1888 - 1951

Frank Hamilton Culley

Born in Iowa, Culley received his B.S. in 1913 from Massachusetts Agricultural College where he was a student of Frank Waugh, and an M.L.A. from Harvard in 1914 where he studied under Henry Hubbard and James Pray. That same year he established the first formal landscape architecture curriculum at Iowa State Agricultural College, where he headed the Department of Landscape Architecture and served as Chief of Landscape Architecture for the Iowa State Experiment Station.

In 1920, at the recommendation of former student Arthur Carhart, Culley was contracted by the San Isabel Public Recreation Association of Colorado to supervise the implementation of a general recreation plan for the San Isabel National Forest. There he oversaw the design and construction of Squirrel Creek Campground and Cascade Trail, the first sites of their kind designed and built by a landscape architect in the National Forest System.

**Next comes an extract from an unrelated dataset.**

"by the tetragonal structure", "r²SCAN": "with the layers changing roles", "HSE06": "by the tetragonal structure"}, "lowest_free_path_found": {"search": "PET-MAD relaxed 14 paths, towards 3 reversed states. The one that was kept, by its r²SCAN+rVV10 top, began as the route with the layers changing roles, taken as a moving front. It has 1 high summit in PET-MAD, of which r²SCAN+rVV10 refined 1.", "barrier_meV_per_formula_unit": {"r²SCAN+rVV10": 44.4, "r²SCAN": 40.1, "PBEsol": 42.0, "HSE06": 37.8}, "r²SCAN+rVV10": {"barrier_eV_per_cell": 1.42, "barrier_over_the_lowest_uniform_one": 1.0, "rows_of_oxygen_at_the_top": {"under a fifth of the way": 0, "on their way": 2, "over four fifths of the way": 14}}, "top": {"r²SCAN+rVV10": {"a_b_c_A": [5.253, 5.079, 5.103], "volume_per_cation_site_A3": 34.04, "by_element": {"Y": {"coordination": 6.8, "bond_A": 2.28, "bader_charge_e": 2.25}, "Hf": {"coordination": 6.4, "bond_A": 2.12, "bader_charge_e": 2.73}, "Zr": {"coordination": 6.1, "bond_A": 2.12, "bader_charge_e": 2.68}, "Ga": {"coordination": 4.5, "bond_A": 1.928, "bader_charge_e": 1.99}, "O": {"coordination": 3.2, "bond_A": 2.115, "bader_charge_e": -1.36}}, "mean_anion_shifts_from_fluorite_A": {"tetragonal_along_a": 0.345, "polar_along_c": -0.157, "antipolar_along_c": 0.213}}, "gap_eV": {"r²SCAN+rVV10": 4.13, "HSE06": 5.24}}}, "changes": {"from": "Hf0.5Zr0.5O2, stress-free", "the barrier to uniform reversal by the tetragonal structure, in meV per formula unit": {"r²SCAN+rVV10": -17.6, "r²SCAN": -17.1, "HSE06": -19.2, "methods_agree_on_the_sign": "yes among these, but there is no value in PBEsol and LDA"}, "the barrier to uniform reversal with the layers changing roles, in meV per formula unit": "Not compared, as the two cases' bands pass by different structures halfway.", "the barrier to uniform reversal across the cation planes, in meV per formula unit": {"r²SCAN+rVV10": -2.9, "r²SCAN": -5.8, "PBEsol": -9.1, "LDA": -6.7, "HSE06": -11.3, "methods_agree_on_the_sign": "yes"}, "the barrier on the lowest free path found, in meV per formula unit": {"r²SCAN+rVV10": -12.4, "r²SCAN": -21.3, "PBEsol": -14.3, "HSE06": -30.0, "methods_agree_on_the_sign": "yes among these, but there is no value in LDA"}, "the polarisation that reverses by the tetragonal structure, in μC/cm²": {"r²SCAN+rVV10": -14.3, "r²SCAN": -13.1, "methods_agree_on_the_sign": "yes among these, but there is no value in PBEsol and LDA"}, "the polarisation that reverses across the cation planes, in μC/cm²": {"r²SCAN+rVV10": 3.9, "r²SCAN": 3.6, "PBEsol": 3.8, "LDA": 5.7, "methods_agree_on_the_sign": "yes"}}, "r²SCAN+rVV10_structure_at_the_top_by_the_tetragonal_structure": {"cell_A": [[10.483, 0.0, 0.0], [0.0, 10.152, 0.0], [0.0, 0.0, 10.193]], "fractional_positions": {"Y": "0.9917 0.0085 0.0286; 0.4930 0.4977 0.5183", "Hf": "0.9966 0.0140 0.5251; 0.0142 0.2570 0.7696; 0.9830 0.5108 0.5246; 0.0072 0.7475 0.2772; 0.2376 0.2696 0.4989; 0.2380 0.7339 0.5110; 0.5139 0.2510 0.2797; 0.5112 0.2344 0.7754; 0.4880 0.5088 0.0231; 0.4998 0.7473 0.2798; 0.7677 0.0047 0.7806; 0.7383 0.2462 0.0277; 0.7421 0.2480 0.5322; 0.7320 0.7499 0.0261", "Zr": "0.0058 0.2559 0.2707; 0.9873 0.5108 0.0321; 0.0230 0.7458 0.7772; 0.2575 0.0098 0.2791; 0.2379 0.0186 0.7727; 0.2422 0.2490 0.0227; 0.2669 0.5089 0.7777; 0.2404 0.7348 0.0422; 0.4984 0.0150 0.0422; 0.5124 0.0017 0.5185; 0.7663 0.0105 0.2798; 0.7538 0.5119 0.2740; 0.7648 0.5080 0.7828; 0.7427 0.7523 0.5256", "Ga": "0.2679 0.4967 0.2633; 0.5361 0.7157 0.7477", "O": "0.1484 0.1175 0.1501; 0.1077 0.1275 0.3935; 0.1502 0.1314 0.6359; 0.1111 0.1217 0.8865; 0.0715 0.3438 0.0995; 0.1581 0.3770 0.3537; 0.0781 0.3604 0.6053; 0.1754 0.3548 0.8594; 0.1404 0.6007 0.1681; 0.0927 0.6386 0.4192; 0.1462 0.6154 0.6537; 0.1089 0.6198 0.9093; 0.0891 0.8442 0.1258; 0.1616 0.8674 0.3773; 0.1180 0.8776 0.6339; 0.2003 0.8535 0.8750; 0.3945 0.1428 0.1598; 0.3612 0.1237 0.4148; 0.4058 0.0772 0.6719; 0.3589 0.1105 0.9116; 0.3249 0.4059 0.1086; 0.3954 0.3733 0.3658; 0.3313 0.3869 0.6239; 0.4238 0.3834 0.8697; 0.3945 0.6401 0.1509; 0.3419 0.6195 0.3892; 0.3899 0.6598 0.6540; 0.3559 0.6265 0.9113; 0.3395 0.8980 0.1233; 0.4015 0.8705 0.4061; 0.6389 0.1127 0.1510; 0.6153 0.1261 0.4003; 0.6548 0.1052 0.6486; 0.6088 0.1190 0.9044; 0.5788 0.3557 0.1238; 0.6599 0.3693 0.3809; 0.5813 0.3335 0.6239; 0.6727 0.3580 0.8718; 0.6375 0.6121 0.1392; 0.6078 0.6304 0.3901; 0.6532 0.6098 0.6438; 0.6032 0.6205 0.8905; 0.5792 0.8557 0.1307; 0.6548 0.8784 0.3862; 0.5790 0.8497 0.6314; 0.6587 0.8708 0.8813; 0.8801 0.1484 0.1539; 0.8623 0.1418 0.4033; 0.9008 0.1436 0.6467; 0.8564 0.1481 0.8943; 0.8258 0.4038 0.1131; 0.9121 0.4044 0.3647; 0.8293 0.4035 0.6181; 0.9291 0.4100 0.8604; 0.8882 0.6430 0.1508; 0.8508 0.6426 0.3965; 0.8998 0.6490 0.6478; 0.8562 0.6463 0.9014; 0.8263 0.8947 0.1238; 0.9183 0.9007 0.3706; 0.8383 0.9049 0.6128; 0.9265 0.8987 0.8527"}}, "notes_on_the_results": {"doubts": ["In PBEsol, the reversed state of the route by the tetragonal structure relaxed to a structure nearer to the tetragonal phase. It ended 0.25 Å rms from the pure tetragonal phase, with 0 atoms over 0.7 Å from its sites, and 15% of the way to the polar phase.", "In LDA, the reversed state of the route by the tetragonal structure relaxed to a structure nearer to the tetragonal phase. It ended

In 1922 Culley partnered with Carhart and Harvard classmate Irwin J. McCrary to form McCrary, Culley, and Carhart in Denver. Soon the largest firm in the Rocky Mountain region, the firm’s projects include: the city plan for Casper, Wyoming; the Wellshire subdivision in Denver, Colorado; and zoning plans for Cheyenne, Wyoming. Culley worked on the construction of parks throughout the Western U.S. through the 1930s as part of the Emergency Conservation Works Program. His most notable park design was Pueblo Mountain, which he designed with Carhart from 1926 to 1942.